Gulalai Ismail – despite being placed under a travel ban by Pakistani officials – somehow managed to make it to New York, where she is now living with her sister and pursuing political asylum, reports say. She had been arrested in Pakistan multiple times over the past year.
"If I had ended up in prison and tortured for many years, my voice would have been silenced,” she told the AFP this week.
Pakistani dissident and feminist Gulalai Ismail poses during a photo session before an interview with the AFP in Washington, D.C., on Thursday.
(Getty Images)
Ismail, 32, landed on the radar of Pakistani authorities after speaking out about alleged abuses committed by the country’s military.

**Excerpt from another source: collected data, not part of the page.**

compound & theory & contact potential difference (CPD) [eV] \\
\hline
TaNi2 (001)/Er (0001) stack & ML-r2SCAN+rVV10 & 1.74 \\
FeNi3 (111)/Hf2Si (001) stack & ML-r2SCAN+rVV10 & 0.69 \\
NbRu (110)/RuAl (110) stack & ML-r2SCAN+rVV10 & -0.33 \\
ScSi (111)/FeSn2 (101) stack & ML-r2SCAN+rVV10 & -0.11 \\
Sn (100)/TaSi2 (10-10) stack & ML-r2SCAN+rVV10 & 0.26 \\
Pm-3m YMg(100) on Fm-3m Fe3Al(111), fit 3 & ML-r2SCAN+rVV10 & -0.80 \\
Ti5Si4 (001)/CuAl (001) stack & ML-r2SCAN+rVV10 & -0.49 \\
P6/mmm TaB2(10-11) on Fm-3m Co2MnSn(111) & ML-r2SCAN+rVV10 & 0.40 \\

| Crystal | Symmetry | Functional | Bulk modulus [GPa] |
|---|---|---|---|
| KLiCrCl6 | C2 | ML-r²SCAN+U+rVV10 | 18.4 |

Predictions of a model fitted to DFT for possibly hypothetical materials

With ML-r²SCAN+rVV10 shifted to the HSE06 gap, we obtain for Sn2PdPtC2O12 [P-1, triclinic] a η_max of an ideal 0.5 μm thick solar cell (direct transitions only) of 4.1 %.

Calculations on Ca16SiSn6Ge [P-1, triclinic] with ML-r²SCAN shifted to the HSE06 gap yield a η_max of an ideal 0.5 μm thick solar cell (direct transitions only) of 15.8 %.

Calculations on Li2WNbO6 [P-1, triclinic] with ML-r²SCAN shifted to the HSE06 gap yield a η_max of an ideal 0.5 μm thick solar cell (direct transitions only) of 20.2 %.

Calculations on C38H32O4Ge4 [P-6, hexagonal] with ML-r²SCAN+rVV10 shifted to the HSE06 gap yield a η_max of an ideal 0.5 μm thick solar cell (direct transitions only) of 0.0 %.

Calculations on AgLa2F12 [P-1] with ML-r²SCAN+rVV10 shifted to the HSE06 gap yield a η_max of an ideal 0.5 μm thick solar cell (direct transitions only) of 10.6 %.

With ML-r²SCAN shifted to the HSE06 gap, we obtain for Na2SeO4 [Pnma, orthorhombic] a η_max of an ideal 0.5 μm thick solar cell (direct transitions only) of 0.0 %.

With ML-r²SCAN shifted to the HSE06 gap + spin-orbit coupling, we obtain for Li2ZnBr4 [Pnma, orthorhombic] a η_max of an ideal 0.5 μm thick solar cell (direct transitions only) of 0.0 %.

Calculations on K4Si2S6 [P21/c, monoclinic] with ML-r²SCAN+rVV10 shifted to the HSE06 gap yield a η_max of an ideal 0.5 μm thick solar cell (direct transitions only) of 0.0 %.

Calculations on AgFeW2O8 [P2/c, monoclinic] with ML-r²SCAN+U shifted to the HSE06 gap yield a η_max of an ideal 0.5 μm thick solar cell (direct transitions only) of 5.3 %.

Calculations on Sr3Ti2VO8 [P-3m1, trigonal] with ML-r²SCAN+U shifted to the HSE06 gap yield a η_max of an ideal 0.5 μm thick solar cell (direct transitions only) of 5.6 %.

With ML-r²SCAN+rVV10 shifted to the HSE06 gap, we obtain for Sr2Ca2Sb2S [Imm2, orthorhombic] a η_max of an ideal 0.5 μm thick solar cell (direct transitions only) of 24.7 %.

With ML-r²SCAN+rVV10 shifted to the HSE06 gap, we obtain for MgCd2ZnS4 [I-4, tetragonal] a η_max of an ideal 0.5 μm thick solar cell (direct transitions only) of 5.8 %.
Learned estimates of DFT results:

Compound, Space group, System, Theory, Remark, Predicted gap at face [eV]
monoclinic GaSF, No. 10, (110) slab, ML-r2SCAN, -, 3.0
rhombohedral Sr2TeS, No. 160, (11-20) slab, ML-r2SCAN+rVV10, -, 2.0
orthorhombic Ag2MnO3, No. 29, (110) slab, ML-r2SCAN, -, 0.4
cubic Sm4Gd6C10N20O5, No. 198, (100) slab, ML-r2SCAN, 4f levels left out, 3.0
monoclinic Mg2Ti3O8, No. 12, (111) slab, ML-r2SCAN, -, 2.9
orthorhombic Ba3TaP3O, No. 62, (001) slab, ML-r2SCAN+rVV10, -, 1.4
monoclinic Rb2YBiSe4, No. 9, (010) slab, ML-r2SCAN+rVV10, -, 1.7
tetragonal Al2SbAs, No. 122, (102) slab, ML-r2SCAN+rVV10, -, 1.1
trigonal SrSiTeO6, No. 149, (11-22) slab, ML-r2SCAN, -, 2.4
KH4F5, I41/a, (001) surface, ML-r2SCAN, -, 7.4
monoclinic tantalum oxynitride (TaON), No. 14, (001) slab, ML-r2SCAN, -, 2.2
Sr3Sn4P6, P21/c, (010) surface, ML-r2SCAN, -, 0.8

- Pmmn copper monotelluride (001)/P-43m copper tantalum selenide (110) junction, lattice match 3: ML-r2SCAN+rVV10 (remark: this method failed a lab check) separation work 0.40 J/m2
- P4/mmm NbIr(110) on P212121 BeO2H2(001), fit 3: ML-r2SCAN+rVV10 (remark: this method failed a lab check) separation work 1.35 J/m2
- P4/nmm HfSiS(001)/P-6m2 zirconium monotelluride (11-20) junction, lattice match 3: ML-r2SCAN+rVV10 (remark: this method failed a lab check) separation work 0.91 J/m2
- I4/mmm indium(001)/I4/mmm Ba3In2O6(001) junction: ML-r2SCAN+rVV10 (remark: this method failed a lab check) separation work 0.73 J/m2
- Pm-3m MgPd(110)/I4/mmm lanthanum oxytelluride (103) junction: ML-r2SCAN+rVV10 (remark: this method failed a lab check) separation work 1.07 J/m2
- Amm2 barium titanate (100)/P4/nmm BaZrN2(001) junction: ML-r2SCAN+rVV10 (remark: this method failed a lab check) separation work 3.01 J/m2
- Fm-3m Pt(110) on R-3m RbHoO2(10-14): ML-r2SCAN+rVV10 (remark: this method failed a lab check) separation work 1.55 J/m2
- Fm-3m KF(100) on Pnma TlF3(010): ML-r2SCAN+rVV10 (remark: this method failed a lab check) separation work 0.32 J/m2
- Pm-3m FeCo(110)/R-3m sodium lutetium sulfide (10-14) junction: ML-r2SCAN+rVV10 (remark: this method failed a lab check) separation work 1.27 J/m2
- P6/mmm TaB2(10-11) on Pm-3m YMg(100): ML-r2SCAN+rVV10 (remark: this method failed a lab check) separation work 2.89 J/m2
- P4/nmm strontium hydride bromide (001)/I-42d silver gallium telluride (110) junction: ML-r2SCAN+rVV10 (remark: this method failed a lab check) separation work 0.17 J/m2
- Cmc21 Mg2PN3(100) on Immm LiC(101): ML-r2SCAN+rVV10 (remark: this method failed a lab check) separation work 1.00 J/m2
- Pm-3m PrMg(110)/P6_3mc gallium nitride (10-10) junction: ML-r2SCAN+rVV10 (remark: this method failed a lab check) separation work 2.47 J/m2
- P3_121 germanium dioxide (10-11)/F-43m lithium zinc nitride (110) junction: ML-r2SCAN+rVV10 (remark: this method failed a lab check) separation work 2.25 J/m2
- P6/mmm scandium diboride (10-11)/P6_3mc cadmium selenide (11-20) junction: ML-r2SCAN+rVV10 (remark: this method failed a lab check) separation work 1.29 J/m2
- P6_3/mmc Nb2AlC(0001)/P4_2/mnm titanium dioxide (110) junction: ML-r2SCAN+rVV10 (remark: this method failed a lab check) separation work 2.65 J/m2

Output of a DFT surrogate for possibly hypothetical materials:

formula; space group; method; ΔE_H (RPBE) [eV]
Pd2BaGe2(103) surface; I4/mmm; ML-RPBE; 0.10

Surrogate-model predictions for known or invented materials (not simulated directly).

ML-PBEsol+U predicts that YZn2MoO6 (Pc) has an εs of 30.4.

ML-r²SCAN gives CsMgP (P4/nmm) an εs of 11.4.

ML-r²SCAN gives CsYW2O8 (P2/c) an εs of 11.7.

ML-r2SCAN and r2SCAN+rVV10 predicts that CsRbLiI3 (Cmcm) has an εs of 6.08.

{"formula": "tetragonal PbK₃Cl₇", "sg": "P4/mbm, No. 127", "xc": "ML-r²SCAN+rVV10", "energy of formation [eV/atom]": -1.7}
{"formula": "monoclinic Y₃CeTe₆", "sg": "P2₁/m, No. 11", "xc": "ML-DFT (r2SCAN)", "mean electron mass [m_e]": 0.7}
Machine-learning estimates

When Zn₂Al₂PN₅ in P1 is calculated with ML-HSE06, the estimated bandgap energy is 4.63 eV.
When Zn3Co2Ge4O14 in C2/c is calculated with ML-HSE06, the estimated bandgap energy is 3.97 eV.
When Ag₂CaCeBr₈ in P2₁2₁2₁ is calculated with ML-HSE06, the estimated bandgap energy is 1.42 eV.
We ran ML-HSE06 on AgScSn₂F₈ in P1̄ and found that its estimated bandgap energy is 4.11 eV.
We ran ML-HSE06 on CuNb2O6 in P3221 and found that its estimated bandgap energy is 3.40 eV.
When SbSe2O4F3 in C2/c is calculated with ML-HSE06+D3, the estimated bandgap energy is 4.55 eV.
When LaCu₃S₂ in C2/m is calculated with ML-HSE06, the estimated bandgap energy is 1.02 eV.
We ran ML-HSE06 on Rb2LiPdCl6 in C2/m and found that its estimated bandgap energy is 1.70 eV.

A fitted model's guesses for possibly hypothetical materials.

* B2GeO7Ru (P-31m): ML-r²SCAN+U electron effective mass m* 6 m_e
* Cl3I4Nb3Po (P21/c): ML-r²SCAN+rVV10 electron effective mass m* 4 m_e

| Formula | Theory | Remark | n-type Schottky barrier height [eV] |
|---|---|---|---|
| PdTe2/1L-Bi2Te3 | ML-r²SCAN+rVV10 with HSE06 band edges | this method failed a lab check | -0.37 |
| Ni(111)/1L-Bi2Te3 | ML-r²SCAN+rVV10 with HSE06 band edges | this method failed a lab check | -0.73 |
| Rh(110)/1L-GaS | ML-r²SCAN+rVV10 with HSE06 band edges | this method failed a lab check | 0.97 |
| ZrC(100)/1L-ZrNCl | ML-r²SCAN+rVV10 with HSE06 band edges | this method failed a lab check | 0.05 |
| monolayer SnSe2 on Zn(0001) | ML-r²SCAN+rVV10 with HSE06 band edges | this method failed a lab check | 0.05 |
| monolayer α-In2Se3 (tetrahedral In down) on Rh(110) | ML-r²SCAN+rVV10 with HSE06 band edges | this method failed a lab check | 0.28 |
| Sb(01-12)/1L-GeSe | ML-r²SCAN+rVV10 with HSE06 band edges | this method failed a lab check | 1.02 |
| CoSi2(110)/1L-MoSe2 | ML-r²SCAN+rVV10 with HSE06 band edges | this method failed a lab check | 0.68 |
ML estimates for materials that may not exist (not first-principles results):

| Compound | Space group | System | Method | Remark | Result |
|---|---|---|---|---|---|
| bcc Mo | - | dilute Mn impurity | ML-DFT (r2SCAN) | - | impurity solution energy relative to its pure element 0.24 eV |
| Y3Mg6Co6As3O20 | Cm | - | ML-DFT (r2SCAN) | - | modulus of elasticity in shear 60 GPa |
| spinel ZnSc2Se4(111) surface | - | from the bulk band edges | ML-DFT (r2SCAN) | - | valence band maximum below the vacuum level 4.83 eV |
| Sc4PdAl | Ibca | - | ML-DFT (r2SCAN) | - | plasma frequency ωp 2.02 eV |
| V6RhPd | Pm-3 | (210) surface | an ML model of the study of adsorption in HSE06 (starting from r2SCAN's structures) | - | energy of adsorption of NH3 from the Heyd–Scuseria–Ernzerhof (HSE06) functional -1.28 eV |
| Fd-3m MgAl2O4(110) on P41212 TeO2(101) | - | - | ML-r2SCAN+rVV10 | this method failed a lab check | ideal work of separation 1.36 J m-2 |
| Hg(TeO3)F | P212121 | - | ML-hybrid DFT (HSE06) | - | static εr 14.0 |
| Ge0.78125Si0.21875/Ge0.4375Si0.5625, coherently strained to (110)-oriented GaAs | - | - | ML-HSE06+SOC | this method failed a lab check | valence band discontinuity ΔEv (positive if higher in Si0.21875Ge0.78125) 0.21 eV |
| MgBi on amorphous Al2O3 | - | - | ML-DFT (r2SCAN) | a learned potential made the glass; this method failed a lab check | EWF 3.57 eV |
| Ga15In16Si2As31(11-23) surface | R3m | - | ML-DFT (r2SCAN) | - | surface energy per unit area 0.76 J m-2 |
| Ca6In2N(331) surface | Fm-3m | - | ML-DFT-PBEsol | - | electron work function 3.06 eV |
| BiCuW2O8 | P-1 | H in an interstitial position, under the most favorable growth conditions for the defect | ML-r2SCAN with HSE06 band edges | further charges may be stable | formation energy (EF = Eg/2) 1.01 eV |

1. AgMgPO4 (space group Cmcm): ML-DFT-r2SCAN electronic contribution to the dielectric constant from r2SCAN 3.19
2. monolayer ZrSe3 on TiN(100): ML-r2SCAN+rVV10 unrelaxed W_sep 1.37 J/m2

## Ba2YCu4S8 in Cmmm
ML-r2SCAN meta-GGA results
atomisation energy per atom including spin-orbit effects: 4.3 eV/atom

## potassium hexafluorotitanate(IV) in P$\bar{3}$m1, No. 164
ML-r2SCAN meta-GGA results
real part of the refractive index: 1.50

## Ta$_{3}$Nb$_{4}$Ir$_{6}$ in R$\bar{3}$m, No. 166
ML-r2SCAN meta-GGA results
root-mean-square Fermi velocity: 3.5 ×10⁵ m/s

## Ra$_{3}$P$_{6}$O$_{6}$N$_{8}$ in P$\bar{3}$, No. 147
ML-r2SCAN meta-GGA results
highest phonon frequency ω$_{max}$: 1274 cm⁻¹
Ca3Ag3Cl8F in P1 | ML-DFT (r2SCAN) | electronic polarisability 35.4 Å³ per formula unit
CdAg2F4 in C2/m | ML-r2SCAN with spin–orbit coupling | valence spin splitting coefficient α 0.0000 eV Å
K$_{3}$Na$_{3}$Ga$_{2}$Te$_{3}$S$_{3}$ in P1 | ML-DFT (r2SCAN) | zero point energy 26.6 meV/atom
amorphous Fe58B23Zr19 oxide | ML-r2SCAN+rVV10 (remark: a learned potential made the glass) | mean bond length 1.950 Å
Na$_{2}$Ca$_{2}$Si$_{2}$O$_{7}$ in Ama2 | ML-DFT (r2SCAN) | largest shear thickness coupling k2 2.1 %
Ba$_{4}$Mn$_{3}$FeS$_{2}$O$_{14}$ in Cc | ML-r2SCAN shifted to the HSE06 gap | onset of direct absorption at 10 per μm 3.75 eV
MgY$_{2}$S$_{3}$ in P-3m1 | ML-DFT (r2SCAN) | mean interband ε2 from 800 to 2500 nm 15.1
Ca$_{2}$ZnSe$_{3}$ in Pmma | ML-DFT (r2SCAN) | hole polaron mass 1.04 m_e
Ta$_{10}$TePt$_{3}$S$_{5}$ in P4mm | ML-r2SCAN+rVV10 | lowest plasmon 21.3 eV
ThIr$_{2}$H$_{2}$ in P6/mmm | ML-DFT (r2SCAN) | unscreened plasma energy of free electrons 4.85 eV
Al4CdSn2P6S7 in R3 | ML-DFT (r2SCAN) | estimated least direct gap 1.87 eV
BaYZr$_{3}$AgSe$_{2}$S$_{7}$ in Cmcm | ML-r2SCAN+rVV10 shifted to the HSE06 gap | birefringence at long wavelengths 0.100
AuPtSbSe$_{3}$ in P2$_{1}$2$_{1}$2$_{1}$ | ML-DFT (r2SCAN) | hole mass (along c) 0.73 m_e
Ti$_{5}$NbIn$_{2}$ in I4/mmm | ML-DFT (r2SCAN) | net moment 0.001 μB/atom
Se$_{20}$H$_{20}$Cl$_{2}$N$_{2}$Pd$_{4}$ in P-1 | ML-r2SCAN+rVV10 shifted to the HSE06 gap | refractive index at long wavelengths 2.58
Nb$_{2}$PtSi in Amm2 | ML-DFT (r2SCAN) | Young's modulus 228 GPa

Approximate values from a learned model for known or invented materials

ML-DFT (r2SCAN) run on amorphous Hf57Sc27La16 oxide (remark: a learned potential made the glass) finished: static dielectric constant = 20.7
ML-HSE06 + SOC run on Al₀.₆₈₇₅Ga₀.₃₁₂₅N/In₀.₁₈₇₅Al₀.₈₁₂₅N heterojunction, coherently strained to (0001)-oriented AlN (remark: this method failed a lab check) finished: conduction band offset (In₀.₁₈₇₅Al₀.₈₁₂₅N relative to Al₀.₆₈₇₅Ga₀.₃₁₂₅N) = -0.68 eV
ML-r²SCAN+rVV10 run on Sc(0001) on Mo5Si3(101) (W5Si3 structure) (remark: this method failed a lab check) finished: interfacial work of separation = 3.99 J m-2
ML-DFT (r2SCAN) run on Ti₄Nb₂N₇ [#115] finished: modulus of rigidity (G) = 185 GPa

Estimates, from a fitted model

Columns: ML-estimated nanoindentation hardness [HV]; ML-estimated bulk modulus [gigapascals]; ML-estimated volume per atom [Å³]; ML-estimated melting temperature T_m [K]
Ru0.89Os0.08Ir0.0291Pt0.0009As2, 1000 160 16.53 1521
nickel rhodium selenide NiRhSe, 250 150 14.31 1325
chromium cobalt germanide Cr2CoGe2 (Cmmm, No. 65), 682 140 13.12 1251
iron selenide Fe5Se4 (P2_1/c, No. 14), 250 56 16.70 1131
intermetallic Mo3W2, 350 290 15.63 2952
erbium silicide Er5Si3, 569 79 23.2 2146
C0.67Se1.6N0.4, 130 14 22.7 504
ScRh3B0.59C0.41 (Pm-3m, No. 221), 900 220 13.34 1864
tantalum zirconium iron germanide Ta0.9Zr0.1FeGe, 1000 200 14.36 1874
ytterbium cadmium silicide Yb2CdSi2, 490 80 21.1 1519
intermetallic ZrPt2, 490 200 17.01 2203
cesium zinc mercury fluoride CsZnHgF5, 170 44 16.91 872
dysprosium zirconium boride DyZrB4, 1700 200 11.06 2925
Mg2Zr8P7N13, 1400 170 12.88 1925
hafnium niobium boride Hf0.23Nb0.77B2, 2400 280 9.10 3279
Si2N1.9OF0.1, 1800 130 12.05 2059
K3Zn2SbO6, 300 79 14.20 1453
Gd2.9Dy0.1Ga5O12, 1300 170 11.88 2024
V2.29Cr0.09Fe0.21Ti0.41O5, 1100 180 10.68 1785
TeBr2, 77 13 33.8 495
Y2.985Sm0.015Ga5O12, 1500 180 11.58 2064
yttrium vanadium sulfide YVS4, 310 58 22.0 1393
Ga2SiRh5 (I4/mcm, No. 140), 697 220 13.49 1667
intermetallic Ca0.931Mg2.061Al0.0078Sn0.0002, 210 32 28.5 960
O5SiB2, 1200 80 10.45 1151
zirconium indium nitride Zr3In2N, 420 130 18.71 1890
intermetallic ScAlRh3, 800 180 14.90 1897
intermetallic Fe2Cr0.92Mn0.08Al, 665 170 11.96 1633
intermetallic Ca6HfCd3Pt6, 340 80 22.1 1454
BSb0.03As0.97, 2000 140 13.86 1959
cesium magnesium bromide Cs6MgBr8, 37 14 40.9 861
AgFe(CrO4)2, 480 63 13.20 1016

She says an army operation to remove militants near Pakistan’s border with Afghanistan has resulted in the sexual harassment of women.
"Dozens of women had come to tell us that the incident of sexual harassment was not unique,” Ismail told the AFP. “It is systematic. It had been happening for years."
"When a man stands up, he is mostly against the state oppression," she added. "But when a woman stands up, she is fighting oppression on many levels — fighting cultural norms, fighting the patriarchy and the state oppression."
Ismail, when she was a teenager, founded the Aware Girls organization, which works “to empower young women, advocate for equal rights of young women, and to strengthen their capacity enabling them to act as agents of women empowerment and Social Change.”
She has been arrested in Pakistan three times since October 2018, according to the BBC. In her latest arrest, in May, she was charged with incitement of violence against state institutions after speaking at a protest following the rape and murder of a 10-year-old girl, the Alliance for Peacebuilding says.
Ismail’s father, Muhammed, told the BBC that there have been six cases filed against her in Pakistani courts and that she fled the country over concerns for her safety.
"The last few months have been awful,” she also told the station. “I have been threatened, harassed, and I am lucky to be alive."